A lot or a little?
The parents' guide to what's in this movie.
What parents need to know
Parents need to know that Happy People: A Year in the Taiga -- a documentary assembled (though not filmed) by German director Werner Herzog -- captures a year in the life of the hunter-trappers who live and work in the wilderness region around Siberia. There's some violence related to hunting, with animals harmed and/or killed. In one sequence, a dog chases and bites a small animal. The movie briefly discusses the fact that many of the residents of this area have a drinking problem; some drinking is shown, as is cigarette smoking. The word "bitch" is used a few times, but only in reference to female dogs. These issues aside, Happy People is fascinating, informative, and sometimes touching, even showing what life might be like without media and cell phones. It should be fine for younger teens and older tweens.
What's the story?
After acclaimed filmmaker Werner Herzog discovered four hours of footage about hunter-trappers in the remote Siberian Taiga region, he decided, with the blessing of original director Dmitry Vasyukov, to edit his own, feature-length version, with his own narration. Using skills and tools passed down through the generations, the trappers prepare all year long for the frozen winter and the lonely job of catching enough game in the woods to survive. Viewers watch as these amazing people make their own skis and build safe, secure shelters. Perhaps even more amazing are the hunting dogs -- fierce, dedicated, and unbelievably brave.
Is it any good?
It's a fascinating, even touching, movie. Herzog's best assets -- his foolhardy courage and nonjudgmental curiosity -- usually make his documentaries great. The major drawback of HAPPY PEOPLE: A YEAR IN THE TAIGA is that, because Herzog wasn't actually there, he never personally interviewed his subjects; consequently, they don't quite achieve the depth of personality that they might have in another Herzog movie. Moreover, none of the subjects is as dramatically interesting (or as exasperating) as Timothy Treadwell, the subject of Herzog's previous "inherited footage" documentary, Grizzly Man.

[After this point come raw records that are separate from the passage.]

Relaxed point defects in SrC2O2N2 (R3c)

Each is one defect in a periodic cell, named by the atoms that it adds and removes. Nearby atoms may have rearranged, and its site needn't be the most stable one. Unless it was free, the lattice is the bulk crystal's, which may come from another functional.

O in place of one Sr atom (C24N24O25Sr11, charge -2), relaxed in r2SCAN:
84
Lattice="5.9557 -3.4385 8.3764 -5.9557 -3.4385 8.3764 0 -6.877 -8.3764" pbc="T T T"
C 0.363 -8.134 -3.591
N 1.428 -7.31 -3.565
N -0.912 -7.698 -3.489
C 1.169 -5.979 -3.516
C -1.089 -6.365 -3.352
N -0.065 -5.471 -3.356
O -3.403 -9.427 -1.786
O -0.337 -2.577 -1.294
O 0.539 -9.466 -0.46
C 0.151 -8.243 -0.377
N -1.15 -7.954 -0.435
C -1.5 -6.669 -0.285
O -2.756 -6.36 -0.18
C 0.706 -5.947 -0.172
N -0.607 -5.666 -0.238
N 1.099 -7.281 -0.135
O 1.575 -5.025 -0.102
O 2.333 -7.686 0.143
C -4.686 -10.164 1.826
O -3.415 -9.907 1.828
Sr 2.064 -9.803 1.813
C -0.493 -1.31 1.808
N 0.847 -1.126 1.772
N 4.567 -10.629 1.861
N -5.515 -9.108 1.93
O -0.903 -2.542 1.855
C 5.073 -9.374 2.016
Sr 1.762 -3.598 2.056
Sr -3.922 -7.081 2.156
O 4.253 -8.441 2.298
O -0.508 -9.392 2.403
C -0.342 -8.129 2.631
N -1.398 -7.295 2.565
O -2.148 -5.159 2.565
C -1.145 -5.968 2.673
N 0.915 -7.708 2.903
N 0.085 -5.469 2.877
C 1.095 -6.372 3.014
O 2.261 -5.892 3.234
O 1.798 -11.709 3.767
O -4.997 -5.86 4.104
Sr -2.041 -10.55 4.162
Sr -2.002 -3.133 4.186
Sr 4.291 -6.887 4.278
O 0.548 -2.529 4.639
O -3.782 -8.616 4.729
O 3.683 -9.322 5.132
O -0.583 -9.267 5.611
C -0.253 -8.046 5.795
N -1.196 -7.077 5.802
C -0.743 -5.812 5.913
N 1.069 -7.8 5.977
C 1.432 -6.518 6.044
N 0.562 -5.488 5.976
O -1.638 -4.874 5.975
Sr 1.704 -10.315 6.247
O 2.692 -6.221 6.193
O -1.873 -12.142 6.314
Sr 2.232 -3.555 6.259
Sr -3.759 -6.736 6.451
C -0.911 -12.907 6.641
N 0.352 -12.433 6.626
C -4.607 -3.013 6.725
N -4.798 -4.332 6.926
N 4.763 -3.899 6.927
C 5.814 -4.741 6.998
Sr -1.875 -3.566 8.314
Sr 3.699 -7.084 8.457
O -2.577 -6.04 8.726
C -1.344 -6.475 8.877
C 0.889 -5.959 8.948
N -0.382 -5.518 8.881
O 1.875 -5.115 8.891
O 0.455 -9.412 9.027
C 0.165 -8.171 9.021
N -1.137 -7.785 8.986
N 1.195 -7.268 9.034
N -0.362 -5.56 11.984
C -1.199 -6.616 12.08
O -2.468 -6.363 12.065
C 0.953 -5.813 12.113
N -0.783 -7.888 12.238
N 1.446 -7.071 12.249
C 0.554 -8.073 12.311

O in place of one Sr atom (C24N24O25Sr11, charge -1, atomic moments summing to 0.8 μB), loosely relaxed in r2SCAN:
84
Lattice="5.9557 -3.4385 8.3764 -5.9557 -3.4385 8.3764 0 -6.877 -8.3764" pbc="T T T"
C 0.301 -8.163 -3.542
N -0.983 -7.746 -3.468
N 1.354 -7.323 -3.49
C 1.074 -5.992 -3.473
C -1.186 -6.415 -3.379
N -0.177 -5.505 -3.374
O -3.383 -9.365 -1.665
O -0.297 -2.54 -1.276
N -0.874 -8.008 -0.35
O 0.966 -9.328 -0.335
C 0.434 -8.186 -0.333
N 1.294 -7.053 -0.275
C -1.369 -6.748 -0.264
N -0.6 -5.632 -0.253
O 2.552 -7.208 -0.176
O -2.624 -6.573 -0.173
C 0.718 -5.741 -0.242
O 1.507 -4.779 -0.163
C -4.74 -10.134 1.842
O -3.476 -9.842 1.849
C -0.495 -1.334 1.848
N 0.836 -1.11 1.815
N 4.535 -10.684 1.873
N -5.602 -9.1 1.909
O -0.872 -2.579 1.911
C 4.995 -9.408 1.977
Sr 2.023 -10.047 2.07
Sr -3.975 -7.102 2.126
Sr 1.711 -3.547 2.113
O 4.129 -8.494 2.198
O -0.571 -9.455 2.356
C -0.392 -8.188 2.562
N -1.45 -7.356 2.592
O -2.191 -5.218 2.611
N 0.886 -7.761 2.705
C -1.187 -6.026 2.686
N 0.053 -5.526 2.838
C 1.068 -6.429 2.885
O 2.242 -5.955 3.065
O 3.421 -2.947 3.783
O 1.747 -11.78 3.852
O -5.082 -5.917 4.07
Sr -2.115 -10.551 4.201
Sr 4.234 -6.948 4.192
Sr -2.056 -3.153 4.221
O 0.507 -2.555 4.699
O -3.882 -8.621 4.805
O 3.572 -9.389 5.05
O -0.598 -9.218 5.523
C -0.262 -8 5.707
N -1.196 -7.025 5.767
N 1.068 -7.764 5.855
C -0.734 -5.771 5.931
C 1.438 -6.491 5.989
N 0.572 -5.455 5.99
O 2.704 -6.208 6.133
O -1.627 -4.832 6.052
Sr 2.319 -3.591 6.178
O -1.872 -12.113 6.375
Sr 1.627 -10.255 6.377
Sr -3.723 -6.611 6.384
C -0.898 -12.875 6.698
N 0.359 -12.393 6.698
C -4.586 -2.959 6.811
C 5.846 -4.705 7.034
N -4.77 -4.283 6.989
N 4.788 -3.873 6.96
Sr 3.749 -6.99 8.422
Sr -1.851 -3.567 8.418
O 0.537 -9.454 8.791
O -2.519 -6.064 8.817
C 0.227 -8.211 8.894
N -1.072 -7.831 8.927
N 1.255 -7.315 8.948
C -1.291 -6.514 8.906
N -0.324 -5.556 8.936
O 1.932 -5.161 8.935
C 0.943 -6.004 8.951
C -1.264 -6.648 12.141
N -0.423 -5.597 12.064
N -0.86 -7.927 12.25
C 0.888 -5.871 12.185
C 0.475 -8.125 12.317
N 1.376 -7.13 12.289

O in place of one C atom (C23N24O25Sr12, charge +2), loosely relaxed in r2SCAN:
84
Lattice="5.9557 -3.4385 8.3764 -5.9557 -3.4385 8.3764 0 -6.877 -8.3764" pbc="T T T"
C 0.217 -8.235 -3.521
N -1.063 -7.781 -3.494
N 1.289 -7.426 -3.474
C -1.234 -6.446 -3.496
C 1.043 -6.091 -3.473
N -0.2 -5.57 -3.443
O -3.507 -9.44 -1.659
O -0.464 -2.601 -1.653
O 3.938 -8.654 -1.634
C 0.44 -8.121 -0.17
N -0.899 -7.91 -0.215
C -1.306 -6.624 -0.215
O -2.572 -6.356 -0.184
C 0.867 -5.865 -0.179
N -0.454 -5.574 -0.208
O 1.728 -4.904 -0.158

But Herzog more than makes up for these shortcomings with his tender, awestruck view of his subjects, and his narration reflects these qualities as he tells their story. As he speaks, his admiration quickly rubs off on viewers. And the footage shot by Vasyukov is striking, lovingly detailed, and certainly up to par with anything Herzog himself might have done.
Talk to your kids about ...
Families can talk about the concept of hunting. How violent is this act as depicted in the movie? What's the difference between hunting for sport and hunting for a living?
How does Happy People address drinking? Which interview subjects appear to be drinkers? What do you think might cause people in this region and lifestyle to start drinking?
If you lived in this area, what would you miss about your life as it is now? If you had been born there, how much do you think you would miss?